## WHAT TO DO
Give back only the lines in the records below from the one with "PBEsol predicts that In3O4I" to the one with "Experiment gives unstrained", both inclusive, word for word.

## Dataset entries
In the lab, InP (F-43m) shows a volume of 25.27 Å³/atom (diffraction). SevenNet-l3i5 (machine-learned potential) gives indium phosphide (P63/mmc) a volume per atom of 22 A^3/atom.
SevenNet-l3i5 (machine-learned potential) predicts that PtPd2Fe (Pmmm) (uniaxially strained by -1.6% along [010]) has a volume per atom of 15 A^3/atom.
PBEsol predicts that In3O4I (P4/mmm) has a volume per atom of 17 A^3/atom.
AM05 predicts that MnSrNO2 (P4/mmm) has a volume per atom of 11 A^3/atom.
SevenNet-l3i5 (machine-learned potential) gives NbTiPb2O6 (P4/mmm) a volume per atom of 13 A^3/atom.
LDA gives magnesium germanium nitride (P3m1) a volume per atom of 12 A^3/atom.
PBE gives Ni4Fe (C2/m) (uniaxially strained by +1.6% along [100]) a volume per atom of 11 A^3/atom.
Experiment gives unstrained W2Zr (Fd-3m) a volume of 18.40 Å³/atom (diffraction). PW91 predicts that cubic Laves phase W2Zr ((001) biaxial strain, ε = -3.6%) has a volume per atom of 18 A^3/atom.
In the lab, Cu3NbS4 (P-43m) shows a volume of 20.80 Å³/atom (294 K, diffraction). MACE-MPA-0 (machine-learned potential) gives sulvanite-type copper niobium sulfide a volume per atom of 21 A^3/atom.
PBEsol gives Ni6FeMn (P4/mmm) ((110) biaxial strain, ε = +3.6%) a volume per atom of 11 A^3/atom.
AM05 gives TaNb (P4/mmm) a volume per atom of 18 A^3/atom.
MACE-MPA-0 (machine-learned potential) predicts that SnPb (Pm-3m) has a volume per atom of 30 A^3/atom.
PBE+rVV10L predicts that PbAs2S2Te2 (R-3m) has a volume per atom of 26 A^3/atom.
As measured, unstrained NbN (P-6m2) has a volume of 10.44 Å³/atom (diffraction). LDA gives WC-type niobium nitride (P-6m2) (uniaxially strained by -1% along [0001]) a volume per atom of 10 A^3/atom.
PBEsol predicts that InYN2 (R-3m) has a volume per atom of 13 A^3/atom.
PET-OMat-S (machine-learned potential) gives perovskite-type Mn4C a volume per atom of 11 A^3/atom.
DFT results

slab model of the orthorhombic Pbcn HfO<sub>2</sub> (110) surface (free-standing, 2 cation layers), indexing cell: 4.9 × 5.7 × 5.2 Å, adsorbates: none by r2SCAN+rVV10 (remark: not checked against measurements) => cation layer 1–2 spacing (surface layer = 1, avg. of both sides) 3.679 angstrom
DFT results

Compound & System & Theory & Remark & Result \\
\hline
a-In–Ga–Zn–O with cation ratio In:Ga:Zn = 3:1:2 & Zn atom (bonded to 4 O; to 5 O without the defect; 2.20 Å from the defect) at an O vacancy (charge +2; the missing O was bonded to 1 In and 3 Zn; nearest metals Zn at 2.2 Å, In at 2.3 Å, Zn at 2.5 Å, Zn at 2.5 Å and Zn at 3.4 Å) & DFT (r2SCAN) & not checked against measurements; a learned potential made the glass; without the cell's charged background, about 0.2 eV higher per unit of positive charge; with the core hole its sign may differ & initial-state Zn 1s core-level shift (CLS) from the mean Zn binding energy in the defect-free film 0.62 eV; initial-state Zn 1s core-level binding energy shift relative to the same atom in the defect-free structure 0.79 eV \\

## ANSWER TO THIS EXERCISE
PBEsol predicts that In3O4I (P4/mmm) has a volume per atom of 17 A^3/atom.
AM05 predicts that MnSrNO2 (P4/mmm) has a volume per atom of 11 A^3/atom.
SevenNet-l3i5 (machine-learned potential) gives NbTiPb2O6 (P4/mmm) a volume per atom of 13 A^3/atom.
LDA gives magnesium germanium nitride (P3m1) a volume per atom of 12 A^3/atom.
PBE gives Ni4Fe (C2/m) (uniaxially strained by +1.6% along [100]) a volume per atom of 11 A^3/atom.
Experiment gives unstrained W2Zr (Fd-3m) a volume of 18.40 Å³/atom (diffraction). PW91 predicts that cubic Laves phase W2Zr ((001) biaxial strain, ε = -3.6%) has a volume per atom of 18 A^3/atom.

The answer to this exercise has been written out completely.